In zeal to laugh at Boston, Times leaves out part of the story
The Times today peered down its imperial nose at Boston and sneered, in its summation of the saga of Clark "Don't Call Me Karl" Rockefeller, who goes on trial tomorrow on charges of ne'er-do-wellness:
He told stories of growing up on Manhattan's Sutton Place, of getting into Yale at 14 and of his work as an astrophysicist, venture capitalist or movie producer, depending on his whim.
And Boston listened. ...
This most erudite of cities, where Mr. Gerhartsreiter had made his home since 2006, will be watching closely when he goes on trial here this week, seeking an explanation of how he could have fooled his former wife, a graduate of Harvard Business School, and so many others for so long.
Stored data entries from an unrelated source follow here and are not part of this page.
Estimates, from a fitted model

For each compound: ML-estimated ΔH_f [eV per atom]; ML-estimated hardness [GPa]; ML-estimated thermal conductivity [W/(m K)]; ML-estimated volume per atom [Å³]; ML-estimated Debye temperature [kelvin]
K2CaSc2F10 -3.95, 2.4, 2.29, 14.61, 390
Si3IrO -0.86, 11, 14.4, 14.20, 400
PV3 -0.70, 12, 9.5, 12.65, 550
RbH2NO3 -0.88, 0.80, 0.97, 13.72, 220
magnesium pyrosulfate (MgS2O7) (P-1, No. 2) -1.91, 3.4, 3.14, 12.73, 430
Cu4Au (P42/m, No. 84) -0.05, 3.6, 193, 12.87, 280
BiH3 0.28, 1.1, 4.12, 16.32, 150
Ni3N2 0.03, 5.1, 28.5, 9.22, 460
TiRu2Se6 -0.72, 3.4, 4.66, 19.50, 250
La2Zr1.59Ce0.41O7 -3.84, 9, 2.46, 14.21, 470
C3Cl7 -0.14, 0.73, 2.18, 23.3, 170
Ca3AsO3 -2.71, 5.6, 2.60, 16.96, 440
NaC3 0.16, 3.2, 14.2, 14.27, 410
MgSi2 -0.03, 5.0, 15.0, 20.1, 460
Mn2Fe -0.04, 6.1, 13.6, 12.07, 440
CaSi3 -0.29, 6.1, 18.1, 18.84, 510
Y2Br7 -2.11, 0.63, 1.37, 34.4, 140
SeSb -0.23, 1.1, 1.03, 27.4, 190
PdPt2 -0.01, 0.75, 66, 14.90, 260
Rb4Pt6 (I-43d) -0.15, 2.0, 12.6, 26.4, 150
RbPrF4 (P-6, No. 174) -3.97, 1.7, 2.08, 16.31, 300
Ti0.61Ta0.39H1.5 -0.39, 7.6, 22.7, 8.32, 490
Co7.63Mo5.37 -0.04, 10, 13.6, 12.57, 430
Ti5Sn -0.26, 4.9, 4.54, 17.77, 350
RbSeBr5 (Pnma, No. 62) -0.73, 0.52, 0.469, 33.5, 120
InCo -0.03, 3.8, 25.4, 15.56, 300
Ir0.728Gd0.182Se2 -0.63, 4.7, 2.72, 20.2, 250
Ba3Ru2O7 -2.26, 6.8, 2.32, 14.72, 350
EuBi5 -0.38, 0.64, 8.4, 32.8, 110
GaTe3Br3Cl12 -0.79, 0.78, 0.495, 31.1, 140
Ni2CrGa -0.21, 2.9, 14.8, 12.02, 290
Ce5In9 (R-3m) -0.59, 2.2, 5.2, 27.7, 200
1. orthorhombic RaRh2S4 (010) surface (space group Pnnm), from the bulk band edges: ML-r2SCAN ionization energy 2.9 eV
2. In0.1875Al0.1875Ga0.625Sb/Ga0.625Al0.375Sb heterojunction (substrate: InP0.5625Sb0.4375(001)): ML-HSE06 + spin-orbit coupling (remark: this method failed a lab check) electron barrier from the first layer into the second 0.2 eV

Estimates from a network trained on simulations for real and hypothetical materials (not first-principles results):

When NbPbSbSe7 (space group Cmmm, #65) is calculated with ML-r2SCAN+rVV10, the magnetization M is 0.00 μB/atom.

{"compound": "glassy 58.2TiO2·27.7B2O3·14.2In2O3", "method": "ML-r²SCAN+rVV10", "remark": "a learned potential made the glass", "tensile modulus [GPa]": 90}
{"compound": "glassy 49Ta2O5·36Al2O3·15Y2O3", "method": "ML-r²SCAN+rVV10", "remark": "a learned potential made the glass", "tensile modulus [GPa]": 109}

ML-r²SCAN on a learned potential's paths predicts that sodium vacancy hopping in sodium selenide (Fm-3m) (ion charge: 2, path: the easiest) has an activation barrier for hopping of 0.43 eV.
an ML model of the study of a defect (r²SCAN, against HSE06's band edges) gives Cr on Ga's site in ZnGaPS (R3m) (remark: further charges may be stable) a defect formation energy E_f (EF at midgap, most favorable chemical potentials) of 1.39 eV.
ML-DFT (r2SCAN) predicts that O48Si23Sn (Cmmm) has a B0 of 300 GPa.
an ML model of a learned potential predicts that amorphous Si63Y28Ti9 oxynitride with 28% N has a ρ of 3.48 g/cm³.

Machine-learning estimates for real and hypothetical materials (not simulated directly).

Formula & Symmetry & Functional & Estimated hydrostatic deformation potential of the gap (dE_g/dlnV) [eV] \\
\hline
NaPH8C2O7 & #1 & ML-r²SCAN+rVV10 & -0.82 \\
Fe1 Hf2 Pt1 Sn2 & #122 & ML-r2SCAN meta-GGA & -0.96 \\
Na3Ag3W2O6F6 & R-3 & ML-r2SCAN meta-GGA & 1.04 \\
Ge1 Na1 O5 P1 & #14 & ML-r2SCAN meta-GGA & -8.22 \\
Cd1 K2 Se4 V1 & #70 & ML-r²SCAN+rVV10 & 0.17 \\
H9C8Se2SN7 & #1 & ML-r²SCAN+rVV10 & 1.19 \\
F6 Li2 Sn1 & #119 & ML-r2SCAN meta-GGA & -1.83 \\
K3 S8 Sn1 Y3 & #119 & ML-r²SCAN+rVV10 & 0.78 \\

# Machine-learning estimates for real and hypothetical materials (not simulated directly)

WN on top of GaAs(001) | ML-r2SCAN with HSE06 band edges (remark: this method failed a lab check) | n-type Schottky barrier height 0.54 eV
trigonal Cr₄Ta₈MgC₈ (space group No. 164), (0001) surface plane | ML-PBEsol | specific surface energy 1.61 J m-2
tetragonal TaAs(103)/cubic CuI(110) | ML-r2SCAN+rVV10 (remark: this method failed a lab check) | work of separation 0.53 J m-2
rhombohedral MnCs₄Br₆ (space group No. 167) | ML-HSE06 | high-frequency relative permittivity 2.84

amorphous La3Te75As22 / ML-r2SCAN+rVV10 (remark: a learned potential made the glass) / average coordination number 2.5
non-crystalline La0.46Ge0.34Sb0.2 / ML-r2SCAN+rVV10 (remark: a learned potential made the glass) / average coordination number 7.9
non-crystalline Se0.52Ge0.3Te0.18 / ML-r2SCAN+rVV10 (remark: a learned potential made the glass) / average coordination number 2.6
non-crystalline Sn0.4Se0.36Te0.14Y0.1 / ML-r2SCAN+rVV10 (remark: a learned potential made the glass) / average coordination number 3.5
a-Zr0.75P0.17Nb0.08 / ML-r2SCAN (remark: a learned potential made the glass) / average coordination number 12.0
amorphous Sb11Te37S52 / ML-r2SCAN+rVV10 (remark: a learned potential made the glass) / average coordination number 2.2
non-crystalline P0.47As0.36Sb0.11Sn0.06 / ML-r2SCAN+rVV10 (remark: a learned potential made the glass) / average coordination number 3.1
a-Fe0.37B0.29Al0.22Sc0.12 / ML-r2SCAN (remark: a learned potential made the glass) / average coordination number 11.4
non-crystalline Ge0.38Te0.37Si0.2Se0.05 / ML-r2SCAN+rVV10 (remark: a learned potential made the glass) / average coordination number 3.1
amorphous Co71Ti19Al10 / ML-r2SCAN (remark: a learned potential made the glass) / average coordination number 12.6
non-crystalline Te0.51As0.35Si0.14 / ML-r2SCAN+rVV10 (remark: a learned potential made the glass) / average coordination number 2.6
a-Ni0.7Nb0.19B0.08Ta0.03 / ML-r2SCAN (remark: a learned potential made the glass) / average coordination number 12.0
non-crystalline Fe0.6P0.31Ge0.09 / ML-r2SCAN (remark: a learned potential made the glass) / average coordination number 10.6
amorphous Ni30Si14Se56 / ML-r2SCAN+rVV10 (remark: a learned potential made the glass) / average coordination number 4.5
non-crystalline Te0.3P0.28Ge0.28Se0.14 / ML-r2SCAN+rVV10 (remark: a learned potential made the glass) / average coordination number 2.9
a-W0.47Zn0.29Al0.24 / ML-r2SCAN (remark: a learned potential made the glass) / average coordination number 12.2
amorphous Si54B41O5 at 3.077 g/cm³ / ML-r2SCAN+rVV10 (remark: a learned potential made the glass; the potential biases the coordination) / average coordination number 4.8
a-Zr0.85Lu0.15 / ML-r2SCAN (remark: a learned potential made the glass) / average coordination number 12.1
amorphous Ge53Si30Al17 / ML-r2SCAN (remark: a learned potential made the glass) / average coordination number 5.6
non-crystalline B0.55N0.29W0.16 (2.459 g/cm3) / ML-r2SCAN+rVV10 (remark: a learned potential made the glass; the potential biases the coordination) / average coordination number 4.3
non-crystalline Na-Te (40 at.% Te, balance Na) / ML-r2SCAN+rVV10 (remark: a learned potential made the glass) / average coordination number 5.4
non-crystalline B0.46Fe0.32Zr0.22 / ML-r2SCAN (remark: a learned potential made the glass) / average coordination number 10.8
a-Cu0.62P0.38 / ML-r2SCAN (remark: a learned potential made the glass) / average coordination number 8.8
non-crystalline Si-N (49 at.% N, balance Si, 2.463 g/cm3) / ML-r2SCAN+rVV10 (remark: a learned potential made the glass; the potential biases the coordination) / average coordination number 3.4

Oh, those wacky chowdaheads. What the Times left out was how New York listened, too. For that, we turn to Vanity Fair, which apparently doesn't mind pricking tender New York sensibilities:
Despite having neither a college degree nor any semblance of experience, Crowe was next hired to head a department in the U.S. offices of Nikko Securities, Ltd., on Wall Street, with an estimated annual base salary of $150,000. "Everyone was flabbergasted," says his former Phelps co-worker. "We could not even imagine how he got a job he was clearly not capable of handling." He was hired by a now deceased ex–Goldman Sachs executive, who "was taken by people who seemed to be blue-blooded, and wasn't the kind of guy who would necessarily check references," one of Crowe's fellow employees remembers.
Nikko institutes corporate bond department, read a July 13, 1987, press release about the company's expansion into selling "high-grade bonds, swaps ... and distribution of securities" to institutional investors. The department, with offices in the World Financial Center, would consist of five bond salesmen as well as a team of up to 15 traders and analysts. "Christopher Crowe, who formerly ran the Battenberg-Crowe-von-Wettin Foundation, will lead the endeavor as vice president."